Scaling behavior policies — selectPolicy determines which applies: scaleUp policies (selectPolicy: Max → most aggressive) ┌────────────────────────────────────────┐ │ Policy A: +4 pods per 60s │ │ Policy B: +100% pods per 60s │ │ selectPolicy: Max → uses B if B > A │ └────────────────────────────────────────┘ scaleDown policies (selectPolicy: Min → most conservative) ┌────────────────────────────────────────┐ │ Policy A: -2 pods per 60s │ │ Policy B: -10% pods per 60s │ │ selectPolicy: Min → uses whichever │ │ removes fewer pods │ └────────────────────────────────────────┘ stabilizationWindowSeconds: └─ HPA tracks desiredReplicas over this window and takes the MAX (for scale-down) of all computed values → prevents flapping on transient metric spikes/dips

Field	Default (scale-up)	Default (scale-down)	Effect
`stabilizationWindowSeconds`	0	300	Seconds to look back; use max desired replicas seen in window
`selectPolicy`	`Max`	`Min`	Which policy to apply when multiple policies conflict
`policies[].type`	—	—	`Pods` (absolute) or `Percent` (relative)
`policies[].value`	—	—	Max change allowed per period
`policies[].periodSeconds`	—	—	Time window for the policy (max 1800s)

Disabling Scale-Down

behavior:
  scaleDown:
    selectPolicy: Disabled    # Never scale down (scale-up only HPA)

Useful for workloads where scale-down is disruptive (e.g., stateful-ish services with warm caches) or when you want manual control over scale-down.
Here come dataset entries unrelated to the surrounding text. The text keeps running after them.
Neither calculated nor measured, every value below is a machine-learned model's estimate of what the named method would find. Some random noise has been added.

Evaluating the neutral-pair binding energy (positive when the pair is more stable than its separate neutral parts) for monolayer MoTe2 containing Zr substituting for Te and one Bi atom in place of a host Te atom as nearest neighbours with ML-HSE06 gives 0.8 eV.
If you need the binding energy for cubic BN with Se substituting for N sitting right next to interstitial vanadium (remark: all defects neutral), ML-HSE06 gives 0.47 eV.
Method: ML-HSE06; property: binding energy (neutral pair relative to its separate neutral parts, positive if bound); structure: TiO2 (P42/mnm) with one Mo atom in place of a host Ti atom sitting right next to a single W interstitial; value: about 2.7 eV.
Note that the ML-HSE06 neutral binding energy (referenced to the two isolated neutral defects, positive if pairing is favoured) for Mn at a site normally held by La in the first coordination shell of one Ca atom in place of a host La atom in hexagonal La2O3 is 0.65 eV.
Within ML-HSE06, the association energy (energy released on pairing, with all species neutral) for the product of an extra Ti atom between lattice sites falling into a vacancy on the Al sublattice in zinc-blende AlAs comes to 5.08 eV.
In the ML-HSE06 description of an interstitial C atom and the N_i defect side by side in 3C-SiC (remark: all defects neutral), the binding energy is 1.99 eV.
Within ML-HSE06, the pair binding energy for the Mn interstitial paired with substitutional As at nearest-neighbour distance in diamond (remark: all defects neutral) comes to 1.3 eV.
For a pair of adjacent defects in 4H-SiC comprising substitutional O on the C site and a single Co atom replacing Si, the ML-HSE06 defect-pair binding energy (all species neutral, positive for attraction) is about 3.9 eV.
The ML-HSE06 number for the binding energy (drop in energy from two distant neutral defects to one neutral pair) of Ge occupying one Al site and one Bi atom in place of a host O atom on neighbouring sites in Al2O3 (C2/m) is 3.39 eV.
Estimates for ideal, clean interfaces

Formula	Method	Ideal work of separation [J/m²]
I4/mcm Ta2Ni(101) on I4/mmm In(110)	ML-r2SCAN+rVV10	3.32
spinel magnesium orthogermanate (110)/spinel zinc chromite (110) interface	ML-r2SCAN+rVV10	4.18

Estimated by a model fitted to DFT

Within ML-estimated HSE06, interstitial chlorine next to a cobalt interstitial in zinc-blende GaP (space group F-43m) (remark: shallow levels aren't counted) is found to have a transition level for +2/+1 relative to the VBM of 0.68 eV.
Within ML-estimated HSE06, the V_Zr-V_Zr complex in monoclinic ZrO2 (space group P21/c) (remark: shallow levels aren't counted) is found to have a ε(-1/-2) above the valence band maximum of 1.79 eV.
Within surrogate HSE06, Fe on In's site next to Fe on In's site in zinc-blende InP (space group F-43m) (remark: shallow levels aren't counted) is found to have a position of the -1/-2 level above the VBM of 1.08 eV.
Within estimated HSE06, the B_La-V_Al complex in rhombohedral LaAlO3 (space group R-3c) (remark: shallow levels aren't counted) is found to have a position of the +1/0 level above the VBM of 0.79 eV.
Within ML-estimated HSE06, Mo in place of one Ga atom paired with P substituting for Ga in β-Ga2O3 (remark: shallow levels aren't counted) is found to have a ε(+2/0) referenced to the valence band edge of 3.64 eV.
Interstitial Mn and the O monovacancy side by side in rock-salt MgO was studied in ML-estimated HSE06 (remark: shallow levels aren't counted), where its +1/0 level relative to the VBM equals 4.95 eV.
Within surrogate HSE06, Au on C's site next to O on C's site in 4H-SiC (remark: shallow levels aren't counted) is found to have a +1/0 level relative to the VBM of 1.63 eV.
Within estimated HSE06, the Ag_Si substitutional defect next to interstitial H in α-quartz SiO2 (space group P3221) (remark: shallow levels aren't counted) is found to have a thermodynamic charge transition level (0/-1) from the valence band of 2.16 eV.
C in place of one O atom next to F replacing an O atom in hexagonal La2O3 (space group P-3m1) was studied in ML-predicted HSE06 (remark: shallow levels aren't counted), where its transition level above valence band (+3/+1) equals 2.86 eV.
The Ca_Ga-Ga_N pair in wurtzite GaN (space group P63mc) was studied in estimated HSE06 (remark: shallow levels aren't counted), where its +4/+3 level relative to the VBM equals 0.47 eV.
Fe occupying one Zr site immediately neighbouring the Si_Zr substitutional defect in Hf0.5Zr0.5O2 in hafnia's polar orthorhombic form, with Hf and Zr in alternate (001) planes was studied in surrogate HSE06 (remark: shallow levels aren't counted), where its +1/0 charge-state transition energy above the VBM equals 0.99 eV.
Within estimated HSE06, Be on Si's site next to W on Si's site in zircon-type HfSiO4 (remark: shallow levels aren't counted) is found to have a (+1/0) level measured from the valence band maximum of 0.99 eV.
A N vacancy paired with a Be interstitial in wurtzite AlN was studied in ML-HSE06 (remark: shallow levels aren't counted), where its +1/0 thermodynamic level (from VBM) equals 3.98 eV.
Within ML-HSE06, Nb on the Si sublattice paired with a single Ti atom replacing Si at nearest-neighbour distance in sinoite (Si2N2O) (remark: shallow levels aren't counted) is found to have a ε(-2/-3) above the valence band maximum of 6.54 eV.
An aluminum-for-hafnium substitution adjacent to a vanadium interstitial defect in monoclinic hafnium(IV) oxide was studied in estimated hybrid DFT (HSE06) (remark: shallow levels aren't counted), where its acceptor ionization energy (0/-) equals 4.4 eV.
Within ML-predicted HSE06, Cu on Ga's site next to Zn on Ga's site in In0.5Ga0.5As, with In and Ga in alternate (001) planes (the real alloy is mostly random) (remark: shallow levels aren't counted) is found to have a thermodynamic 0/-1 level above the valence band of 0.11 eV.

These calculated values have been blurred a little, so none is exact.

Approximate r2SCAN | gold containing dissolved aluminum at 700 kelvin | solute segregation energy at the strongest trapping site | -0.3 eV
When diffusion of zinc-site nickel via zinc vacancies in zinc-blende ZnS (-2 charge state, unpaired electrons: 2) is treated with approximate HSE06, the 3D migration energy barrier Em is 1.59 eV.
Density functional theory with approximate PBE0 puts the transition level (-1/+1) above Ev for the (Ge_Ga + O_i) complex in β-gallium(III) oxide (No. 12) at about 2.55 eV.
Method: approximate HSE06; property: highest transition-state energy among solute hops; structure: N migration by the vacancy mechanism in Al2O3 (C2/m, θ-phase, on O's site, paired with a vacancy of O, charge -1) (remark: At the highest saddle the closed shell isn't the lowest electronic state); value: about 4.1 eV.
This section concerns zinc occupying germanium or silicon sites at the interface of silicon grown on (001)-oriented Si0.75Ge0.25 (2D concentration of 0.83×10¹⁴ atoms per cm²) (remark: the alloy is an ordered stand-in), whose interface segregation energy E_seg with respect to bulk Si in approximate r2SCAN is about -0.21 eV.
For a system consisting of the VS2/monolayer BiOBr contact (remark: this method failed a lab check: a barrier's change between two contacts, against spectra), the approximate r2SCAN+rVV10 with HSE06 band edges Schottky barrier height for holes is about 2.54 eV.
In the case of the (Mo_In + Zn_In) complex in bixbyite indium(III) oxide, the double donor level (+1/+2) above Ev from approximate HSE06 is 1.92 eV.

Deployment spec.replicas and Server-Side Apply

A common misconfiguration: your CI pipeline applies the Deployment manifest on every deploy, overwriting spec.replicas back to the value in your Git repo (e.g., 3), undoing what HPA set (e.g., 15). This causes a momentary replica crash on every deployment.

Omit spec.replicas when using HPA
Remove spec.replicas from your Deployment manifest entirely (or set it only on first apply). Once HPA is managing replicas, it owns that field. If using Server-Side Apply (SSA), the HPA manager claims the replicas field; a subsequent kubectl apply from a different field manager will conflict. Use kubectl apply --server-side --force-conflicts only if you intentionally want to reclaim ownership — not on every deploy.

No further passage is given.